Given that the amount of input variables we use for the clustering (human development and inequality) is two, the choice of four clusters seems the most sensible a priori. This way, clusters can be easily interpreted as belonging to one of four combinations of the two variables: "less developed and less equal", "less developed and more equal", "more developed but less equal", "more developed and more equal".

We can also qualitatively arrive at the best k for our input data. By computing both the sum of the squared errors (SSE) and silhouette coefficients over each k, an optimum of four clusters indeed strikes the best balance between simplicity and capturing variation:

Image: Elbow plot and Silhouette score plot

Although it's clear that k = 4 is the best fit for our input data, any k from 2 to 6 appears both acceptable quantitatively and reasonable in application to our task of dividing Europe into a handful of meaningful regions. So let's focus on an optimal sorting of European countries into four clusters, and also observe the results for two and six clusters as comparisons.

European clusters according to k = 2, 4 and 6

Image: Maps of European countries coloured by my k-means clustering results

Observing the map of the optimal configuration of 4 clusters, we can see that the countries within each cluster generally share borders and form contiguous blocs, with the exception of the purple cluster which is split between Southern Europe and the Baltic region. Overall, an interpretable pattern emerges with Western Europe and Northern Europe (in addition to Greece) characterised as countries with high human development, which in turn are internally split with more inequality in the Mediterranean and southern coast of the Baltic Sea.

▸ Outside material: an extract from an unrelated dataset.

compound	system	theory	remark	thermodynamically stable charge state at EF = E_VBM of orthorhombic Hf0.5Zr0.5O2 [e]	most stable charge state for EF at the conduction band minimum of orthorhombic Hf0.5Zr0.5O2 [e]
O vacancy with added 2 H near the interface of orthorhombic Hf0.5Zr0.5O2(100) on amorphous SiO2	offset 0.3 Å from interface no. 1 toward the interior of the orthorhombic Hf0.5Zr0.5O2	DFT (r2SCAN)	one site in one model; shallow levels aren't counted; the passivant doesn't stay bonded at the defect	4	-2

Conversely, Eastern Europe is characterised with lower human development, with much of the Balkans exhibiting higher inequality than the countries to the north and northeast of them.

Image: Scatter plot of European countries by human development and inequality, coloured by k-means clustering results

Comparing to pre-existing regional divisions of Europe

Although we find a degree of spatial autocorrelation and contiguity in our optimal four cluster configuration, the generated clusters also produce some geographic outliers. One persistent patterns across each three of the k configurations is that the Baltic countries tend to be grouped with France, for example.

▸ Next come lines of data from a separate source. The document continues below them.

Computed values

formula & symmetry & system & method & remark & EA [eV] \\
\hline
MgSnSi2O6 & R3 & sheet, 3 layers & r²SCAN+D3(BJ) & doubtful & 0.71 \\
BaPb4Se5 & Immm & (010) surface, 6.2 Å film & hybrid DFT (HSE06) & - & 2.71 \\
CaCuBi (010) & Pnma, No. 62 & 6.9 Å thin film & HISS & - & 3.59 \\
RbAuTe (11-20) & P6$_3$/mmc, No. 194 & 7.0 Å thin film & hybrid DFT (HSE06) & - & 2.52 \\
gadolinium oxytelluride (101) & I4/mmm, No. 139 & 11.2 Å thin film & PBEsol+SOC & - & 2.09 \\
In$_3$AlAs$_4$ (11-20) & P3m1, No. 156 & 8.4 Å thin film & hybrid DFT (HSE06) & - & 3.69 \\
KLiMnCl$_6$ (11-20) & P312, No. 149 & 9.3 Å thin film & DFT (r2SCAN) & doubtful: the cell's symmetry or starting geometry may have kept it from a lower structure & 6.99 \\
potassium dichloroiodate (11-20) & P6$_3$/mmc, No. 194 & 12.5 Å thin film & hybrid DFT (HSE06) & - & 3.32 \\
NdSF (100) & P4/nmm, No. 129 & 9.7 Å thin film & DFT (PBEsol) & - & 4.80 \\
Sr$_2$HfPbO$_6$ (010) & P2$_1$/c, No. 14 & 5.9 Å thin film & DFT (r2SCAN) & - & 3.07 \\
IrAsTe (001) & P2$_1$3, No. 198 & 12.3 Å thin film & HISS & - & 4.36 \\
Ag$_2$Cr$_2$SiS$_6$ (010) & C2/m, No. 12 & 15.4 Å thin film & WC & not the ground state & 4.57 \\
V$_2$MnBr$_6$ & C2/m, No. 12 & freestanding sheet, thickness 1 layer & DFT (r2SCAN) & not the ground state & 3.66 \\
MgHg2Se3 & Imm2 & (010) surface, 12.9 Å film & HSEsol & - & 4.74 \\
CdSnSb$_2$ & - & (110)-oriented slab, roughly 14 Å in thickness, outermost Sb sites occupied by P & HSEsol & - & 4.33 \\
SrW2O6 & C2/m & (010) surface, 13.2 Å film & DFT (PBEsol) & - & 4.60 \\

In comparison, let's introduce four ways of categorising the nations of Europe which holistically take into account geography, history and culture. Three of these configurations, "Cold War", "EuroVoc" and "UN Geoscheme", are well known or are widely used by international organisations. The fourth is my own, personal, six-way division based on countries' political histories and geographic positions.

Image: Maps of European countries coloured by pre-existing regional divisions of Europe

We can use quantitative measures to evaluate how closely our k-means clustering results align with these pre-existing regional divisions of Europe. One such measure is the Adjusted Rand Index (ARI). It's a measure of the similarity between the clustering sets and the pre-existing classes we are comparing them to: a value of 1 indicates perfect agreement, whereas a value of -1 indicates perfect disagreement. A second score we can use is the V-measure, which looks at both the homogeneity and the completeness of each cluster set, evaluating how well each cluster contains only members of one class - and the opposite.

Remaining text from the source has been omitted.